- [TASK INSTRUCTIONS]:
According to the text on reduced track power, which motor is typically used in low power classes?

- [READING TEXT]:
- Opening Delimiter -
Why do you want reduced power?

How does it work?

Why not use lower powered motors instead of reducing power?


Why do you want Reduced Track Power?

A fair question - lots of track building effort goes into getting enough power. There are two main reasons for wanting less

1. For low power classes

2. For exhibitions and public open days.

Low power classes are a popular class at some clubs.  It provides a class between Scalextric type cars and  the quicker cars. Typically using a sealed 16d motor, in 1/24 production cars, it keeps costs down and attracts drivers who don't like the higher powered cars. In fact it keeps costs down a lot more than you might at first think - the wear and tare on the car is dramatically reduced - gears, motors, bodies, tyres and even braids last a long long time to the point that its an almost zero maintenance class.  It also dramatically reduces controller heating, so cheap controllers are no disadvantage - and that's a serious cost issue for newcomers where the controller can cost more than the car.

Exhibitions and public open days - The advantages of reduced maintenance, less wear and tare, less controller heating are all to obvious to anybody who has run racing for the public.  When it comes to driving slot cars, the competence of the general public is fairly limited, and there is a real need to slow the cars down to well below the level  that is suitable for (even low performance) club racing.

How does it work?

1 Reducing power with a line resistor

Reduced power is just the same thing as running a "choke" on your controller - except you reduce it rather more. Its simply a resistor in the power line to each lane which absorbs power and slows the car down. The resistors do produce heat (the "absorbed" electrical  power  is turned into heat.

The diagram above shows how to wire it into a track. One resistor per lane is connected at some convenient point between the battery + terminal and the controller full power band. 

 If you wire it into the track, and assuming you don't want reduced power all the time (which is possible on an exhibition track), you need some way of restoring full power. The wiring shown in brown on the diagram provides full power, an on/off switch (one pole per lane) to short out each resistor will provide full power in the on position, and reduced power in the off position. For reasons that are explained elsewhere on this site the brown wiring needs to be as short as possible, and as thick as the main track wiring.
- Closing Delimiter -
- [SUPPLIED DATA]:
- Opening Delimiter -
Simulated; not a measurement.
{"formula": "Hf2O(AsO4)2", "space_group": "C2/m", "property": "refractive index and optical absorption", "method": {"name": "r²SCAN by independent particles, moved to HSE06's gap, without excitons, local fields, phonons or spin–orbit coupling", "program": "dft", "known_error": "In our tests on 54 crystals with direct gaps over 1.2 eV, it missed the refractive index measured below the gap by 3% on average, while Abbe numbers were about a quarter too high, and absorption near the edge was often only half the measured."}, "notes": ["The onsets share the error of HSE06's gap. In our tests on 19 crystals other than halides to which it gave over 6 eV, HSE06 missed the measured gap, mostly an edge of absorption, by 0.65 eV on average, and was usually too narrow.", "The remaining notes are on the crystal's structure and ground state.", "The gap in r²SCAN is typically 20 to 30% too narrow, by our tests."], "values": {"refractive_index_at_long_wavelengths": 1.79, "electronic_permittivity": 3.2, "refractive_index_at_589_nm": 1.81, "refractive_index_at_589_nm_by_polarisation": {"at 10° from c": 1.79, "along b": 1.82, "nearly perpendicular to the bc plane": 1.82}, "birefringence_at_long_wavelengths": 0.03, "birefringence_at_589_nm": 0.031, "abbe_number": 51, "onset_of_direct_absorption_at_1_per_μm_eV": 6.9, "onset_above_band_gap_eV": 0.6, "onset_of_direct_absorption_at_10_per_μm_eV": 7.17, "direct_absorption_at_589_nm_per_μm": 0, "efficiency_of_an_ideal_solar_cell_0.5_μm_thick_by_direct_absorption_percent": 0.0}, "structure": {"cell": {"a": 13.953, "b": 6.828, "c": 10.357, "beta": 132.37}, "sites": [["Hf", "4i", 0.0448, 0, 0.3603], ["Hf", "4i", 0.1496, 0, 0.0937], ["As", "4i", 0.2513, 0, 0.8386], ["As", "4i", 0.3736, 0, 0.5437], ["O", "4i", 0.0421, 0, 0.1569], ["O", "4i", 0.1113, 0, 0.6242], ["O", "4i", 0.168, 0, 0.9058], ["O", "4i", 0.2446, 0, 0.5271], ["O", "4i", 0.3222, 0, 0.3429], ["O", "8j", 0.0363, 0.2998, 0.3498], ["O", "8j", 0.1588, 0.3012, 0.0952]], "relaxed_in": "r²SCAN", "starting_structure": "a guess, made by putting other elements into another crystal's structure, and relaxing or resizing it with learned potentials"}, "ground_state": {"method": "r²SCAN", "program": "dft", "energy_above_hull_meV_per_atom": 0, "magnetic_order": "none"}, "notes_on_the_results": {"notes": ["Every transition is moved up by 1.24 eV, which makes the least direct gap 6.37 eV, as in HSE06. The band gap in HSE06 is 6.30 eV, and without phonons nothing is absorbed between the two.", "The transition across r²SCAN's least direct gap, at Γ, is forbidden or nearly so: its Kane energy 2|p|²/m is under 0.01 eV. The first transition at that point whose mean Kane energy is 1 eV or more lies 0.48 eV higher.", "Direct absorption that is under 1 per μm, but can still matter in a thick piece, begins at the least direct gap of 6.37 eV.", "Some polarisation reaches 1 per μm at 6.84 eV, and at 7.02 eV all of them do, a spread of 0.18 eV. The first polarisation lies at 32° from c and the last at 7° from a, 86° apart.", "Up to 13 eV, the mean ε₂, smoothed by 0.1 eV, has peaks of 4.8 at 8.1 eV and 3.9 at 11.4 eV."]}, "run_times": {"this_property": ["HSE06 single point with band energies (26 atoms, 18 k-points, bands at 4 k-points): 65 s on 16 vCPUs (AMD EPYC).", "r²SCAN single point with independent-particle optics, 2 runs (26 atoms, 45 k-points): 43 s (1 k-point for the optics, 70 empty bands) and 14 min (98 empty bands, k·p interpolation between the k-points) on 4 vCPUs (AMD EPYC).", "Together these used 77 vCPU-minutes."]}}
- Closing Delimiter -
- [COMPLETED EXERCISE]:
A sealed 16d motor.